● **Your objective**:
The line containing "frequency 123 cm-1" marks where to begin. Write out that line and every line after it exactly, through the last line below.
[Record set Boundary: Start]
DFT results

ωB97M-V/SMD//B3LYP-D4 run on OH⁻-mediated Si–N bond breaking in the Si(NH2)2(OH)-NH2 cluster model of silicon nitride in water, 3 further explicit waters, etchant at 1 mol/L, associative path (remark: this method missed its lab check) finished: electronic energy of the reactant complex relative to the separated reactants = -66.1 kJ/mol, electronic energy of the first transition state relative to the separated reactants (Si-O forms and H transfer) = -13.1 kJ/mol, electronic energy of the first intermediate relative to the separated reactants (adduct) = -53.9 kJ/mol, electronic energy of the second transition state relative to the separated reactants (H transfer) = -32.3 kJ/mol, electronic energy of the second intermediate relative to the separated reactants (adduct) = -64.1 kJ/mol, electronic energy of the third transition state relative to the separated reactants (Si-N breaks) = -58.8 kJ/mol
ωB97M-V/SMD//B3LYP-D4 run on H3O⁺-promoted hydrolysis of the Si–F bond of Si(OH)2F-F in aqueous acid, 3 further explicit waters, etchant at 1 mol/L, associative path (remark: this method missed its lab check; probably too high, as the hydronium must stay beside the bond) finished: electronic energy of the reactant complex relative to the separated reactants = -38.9 kJ/mol, electronic energy of the first transition state relative to the separated reactants (Si-O forms) = -13.2 kJ/mol, electronic energy of the first intermediate relative to the separated reactants (adduct) = -23.0 kJ/mol, electronic energy of the second transition state relative to the separated reactants (2 H transfers) = 15.0 kJ/mol, electronic energy of the second intermediate relative to the separated reactants (adduct) = -16.6 kJ/mol, electronic energy of the third transition state relative to the separated reactants (Si-F breaks and H transfer) = 19.5 kJ/mol
ωB97M-V/SMD//B3LYP-D4 run on the aqueous cleavage of the Hf-O bond of Hf(OH)3-OHf(OH)3 (a cluster model of HfO2) by F⁻, no further explicit waters, etchant at 1 mol/L, a path on which the metal first binds the new group (remark: this method missed its lab check; includes the metal's uptake of water; the metal may hold too few waters; with so few waters the separated reactants lie too high, so the etchant seems too reactive; forms with a further bridge, which can be much lower, were left out) finished: electronic energy of the reactant complex relative to the separated reactants = -71.1 kJ/mol, electronic energy of the first transition state relative to the separated reactants (Hf-F forms) = -65.8 kJ/mol, electronic energy of the first intermediate relative to the separated reactants (with the bond whole and a new group other than water on the metal) = -145.7 kJ/mol, electronic energy of the second transition state relative to the separated reactants (H transfer) = -27.2 kJ/mol, electronic energy of the second intermediate relative to the separated reactants (with the bond whole and a new group other than water on the metal) = -92.4 kJ/mol, electronic energy of the third transition state relative to the separated reactants (Hf-O breaks) = -41.1 kJ/mol
ωB97M-V/SMD//B3LYP-D4 run on Si–C bond-breaking reaction between H2O and the organosilicate low-k model compound SiF3-CH3 in the aqueous phase, 1 further explicit water, in pure water, associative path (remark: this method missed its lab check) finished: electronic energy of the reactant complex relative to the separated reactants = -11.1 kJ/mol, electronic energy of the first transition state relative to the separated reactants (2 Si-O bonds form) = 13.8 kJ/mol, electronic energy of the intermediate relative to the separated reactants (adduct) = 10.9 kJ/mol, electronic energy of the second transition state relative to the separated reactants (Si-C breaks and H transfer) = 134.9 kJ/mol, electronic energy of the product complex relative to the separated reactants = -94.6 kJ/mol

{"compound": "tetragonal Ca₄BiPO", "space_group": "I4mm", "method": "GW (G0W0 from r2SCAN)", "computed minimum vertical gap between the valence and conduction bands [eV]": 2.47, "quasiparticle renormalization factor Z at the VBM": 0.78, "QP weight at the CBM": 0.78, "bandgap calculated with spin–orbit coupling (SOC) [eV]": 1.90, "computed direct band gap with SOC [eV]": 2.03}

DFT results

| crystal | system | method | shortest nonbonded distance from N of the adsorbed species to Se of the substrate surface [Å] | largest change in N–H bond distance upon adsorption [Å] |
|---|---|---|---|---|
| NH3/monolayer WSe2, freestanding | molecular adsorption, coverage 0.66 nm⁻² | r²SCAN+rVV10 | 3.42 | 0.001 |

Calculations on YScF₆ (Fm3̄m) with PBE (remark: doubtful: it includes the strain energy of another functional's geometry) yield an energy of mixing from ScF3 and YF3 in the Pm-3m structure of -2.535 meV/atom.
MACE-MPA-0 (machine-learned potential) gives Ba₂AuAlO₄ in P4/mmm (remark: without LO-TO splitting) a highest-frequency Γ mode without LO–TO splitting of 568 cm-1.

Ra3Ba (Pm-3m) was studied in DFT (r2SCAN), where its mass density equals 4.68 g/cm^3, its signed distance to the hull of all other phases (positive above) equals 26 meV/atom, its cohesive energy per atom equals 1.58 eV per atom and its Fermi-level density of states equals 0.88 per eV per atom.
TiAuAl (P6_3/mmc) was studied in DFT (r2SCAN), where its mass density equals 9.19 g/cm^3, its cohesive energy per atom equals 4.46 eV per atom and its Fermi-level density of states equals 0.57 per eV per atom.
Tl2SrO2 (R-3m) was studied in DFT (r2SCAN), where its mass density equals 8.25 g/cm^3.
Within optB86b-vdW, PbSiP (P-3m1) is found to have a mass density of 6.16 g/cm^3, a signed distance to the hull of all other phases (positive above) of 42 meV/atom and a Fermi-level density of states of 0.24 per eV per atom.
La2GaI2 (P-3m1) was studied in r2SCAN+rVV10, where its mass density equals 5.39 g/cm^3, its cohesive energy per atom equals 4.10 eV per atom and its Fermi-level density of states equals 0.462 per eV per atom.
HoBiTe3 (R3c) was studied in DFT (r2SCAN), where its mass density equals 6.86 g/cm^3.
Hf3Ru2RhSn3 (P-62m) was studied in DFT (r2SCAN), where its mass density equals 11.99 g/cm^3, its signed distance to the hull of all other phases (positive above) equals 10 meV/atom, its cohesive energy per atom equals 5.86 eV per atom and its Fermi-level density of states equals 0.26 per eV per atom.
ScAlCO (P-3m1) was studied in DFT (r2SCAN), where its mass density equals 3.56 g/cm^3 and its signed distance to the hull of all other phases (positive above) equals 38 meV/atom.
CaLaH4F (R3m) was studied in DFT (r2SCAN), where its mass density equals 3.93 g/cm^3 and its cohesive energy per atom equals 3.72 eV per atom.
CsNbB2O6 (Pmn21) was studied in r2SCAN+rVV10, where its mass density equals 3.94 g/cm^3, its signed distance to the hull of all other phases (positive above) equals -12 meV/atom and its cohesive energy per atom equals 6.47 eV per atom.
Within r2SCAN+rVV10, Cs2AuF (R-3m) is found to have a mass density of 5.89 g/cm^3, a signed distance to the hull of all other phases (positive above) of 82 meV/atom and a cohesive energy per atom of 3.10 eV per atom.
Within DFT (r2SCAN), ScCoAl5 (P4/mmm) is found to have a mass density of 3.55 g/cm^3, a signed distance to the hull of all other phases (positive above) of -4 meV/atom, a cohesive energy per atom of 4.29 eV per atom and a Fermi-level density of states of 0.30 per eV per atom.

Computed values

A Si atom occupying a N lattice site in YCN2F in P21/m (site 2e at 0.56 0.25 0.78, in equilibrium with the phases into which the crystal would decompose) was studied in r²SCAN with HSE06 band edges (remark: further charges may be stable), where its formation energy ΔEf with the Fermi level at the center of the bandgap equals 7.32 eV.

Within r²SCAN with HSE06 band edges, interstitial S in VCu2RbS4 in Ama2 (in the growth that favours it most) is found to have a formation energy ΔEf with the Fermi level at the center of the bandgap of 0.90 eV.

Within r²SCAN with HSE06 band edges, a Li atom occupying a Be lattice site in BeMgS2 in I-42d (in the growth that favours it most) (remark: further charges may be stable) is found to have a formation energy ΔEf with the Fermi level at the center of the bandgap of 0.15 eV.

Within r²SCAN with HSE06 band edges, a Na atom occupying a Cs lattice site in β-cesium sulfate (site 4c at 0.01 0.25 0.2, in the growth that favours it most) is found to have a formation energy ΔEf with the Fermi level at the center of the bandgap of 0.54 eV.

Within r²SCAN with HSE06 band edges, a vacancy on the Ba sublattice in 9R-barium metasilicate (site 6c at 0 0 0.21, in the growth that favours it most) is found to have a formation energy ΔEf with the Fermi level at the center of the bandgap of 0.05 eV.

An O atom occupying an As lattice site in luzonite-type In0.25Ga0.75As (in the growth that favours it most) was studied in r²SCAN+rVV10 with HSE06 band edges, where its formation energy ΔEf with the Fermi level at the center of the bandgap equals 1.97 eV.

Within r²SCAN with HSE06 band edges, a Mg atom occupying an Y lattice site in BiY3O3 in C2/m (site 4i at 0.13 0 0.9, in the growth that favours it most) (remark: further charges may be stable) is found to have a formation energy ΔEf with the Fermi level at the center of the bandgap of 0.13 eV.

Within r²SCAN+rVV10 with HSE06 band edges, a vacancy on the Se sublattice in gamma-Sr2GeSe4 (site 8c at 0.06 0.28 0.14, in the growth that favours it most) (remark: further charges may be stable) is found to have a formation energy ΔEf with the Fermi level at the center of the bandgap of 1.58 eV.

A F atom occupying an O lattice site in tetragonal MoZnSr2O6 (site 8h at 0.22 0.3 0, in the growth that favours it most) was studied in r²SCAN with HSE06 band edges (remark: further charges may be stable), where its formation energy ΔEf with the Fermi level at the center of the bandgap equals -0.65 eV.

Within r²SCAN with HSE06 band edges, P on a lattice site in silicon (in the growth that favours it most) (remark: further charges may be stable) is found to have a formation energy ΔEf with the Fermi level at the center of the bandgap of 0.27 eV.

A Ca antisite on the Mg site in Bi2Mg2Ca in P-3m1 (in the growth that favours it most) was studied in r²SCAN+rVV10 with HSE06 band edges, where its formation energy ΔEf with the Fermi level at the center of the bandgap equals 0.43 eV.

Interstitial H in CuPt-ordered InGaP2 in R3m (in the growth that favours it most) was studied in r²SCAN with HSE06 band edges, where its formation energy ΔEf with the Fermi level at the center of the bandgap equals 1.64 eV.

Computed values

- Cd2Mg5O7 (R3m): r2SCAN meta-GGA density 4.166 g/cm³, mean distance to the nearest neighbour 2.006 Å, lattice constant a 3.300 Å, lattice constant c 58.13 Å, mean distance from the Mg site to its 4 nearest neighbours 1.998 Å
- KLiMgS$_{2}$ (No. 119): LAK volume 22.2 Å³/atom
- Ga$_{2}$AlNP$_{2}$ (No. 119), +1.5% uniaxial deformation along [001]: DFT (PBEsol) calculated smallest direct gap 0.490 eV
- B2 TiCo (Pm-3m), +3% biaxial strain in the (110) plane, other dimensions held: DFT-LDA density of states within about 0.2 eV of the Fermi level 1.410 states/eV per atom, mean Fermi velocity 3.061 10⁵ m/s, largest spin moment on one atom 0.000 μB
- HHgCl$_{3}$ (No. 2), at p = 3 GPa: rVV10 lowest optical phonon at the zone centre (negative if imaginary) 23.21 cm⁻¹
- Mo2Si (I4/mcm), +5.4% shear strain between [100] and [001]: mBEEF density of states within about 0.2 eV of the Fermi level 0.751 states/eV per atom, energy relative to the unstrained cell 19.20 meV/atom, shear stress 7.925 GPa
- BaAs$_{2}$O$_{4}$ (No. 166): GW (G₀W₀@r²SCAN) (remark: doubtful: differences from other cells or methods may come from unequal k-meshes, smearings or other settings) calculated band gap 3.24 eV
- AlLaZnIn$_{2}$ (No. 119): r²SCAN+SOC formation energy -0.40 eV/atom
- Nb$_{2}$Ti$_{3}$Mn (No. 166): DFT (PBEsol) (remark: without LO-TO splitting) highest zone-center phonon frequency 361 cm-1
- cinnabar-phase CdTe, +1% uniaxial deformation along [1$\bar{1}$00]: DFT-LDA (remark: without LO-TO splitting) highest zone-center phonon frequency 177 cm-1; vs experiment: unstrained CdTe (F-43m): highest zone-centre phonon 141 cm⁻¹ (Raman scattering)
- CdPb$_{2}$I$_{6}$ (No. 12), in the unit cell of MgPb$_{2}$I$_{6}$: r²SCAN+rVV10 (remark: without LO-TO splitting) highest zone-center phonon frequency 123 cm-1
- In$_{2}$GaAlSb$_{3}$As (No. 1), under biaxial strain of +2% in the (001) plane: DFT (PBEsol) energy relative to the unstrained cell 4.907 meV/atom, mean in-plane stress, positive in tension 1.298 GPa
[Record set Boundary: End]
● **Written response**:
- CdPb$_{2}$I$_{6}$ (No. 12), in the unit cell of MgPb$_{2}$I$_{6}$: r²SCAN+rVV10 (remark: without LO-TO splitting) highest zone-center phonon frequency 123 cm-1
- In$_{2}$GaAlSb$_{3}$As (No. 1), under biaxial strain of +2% in the (001) plane: DFT (PBEsol) energy relative to the unstrained cell 4.907 meV/atom, mean in-plane stress, positive in tension 1.298 GPa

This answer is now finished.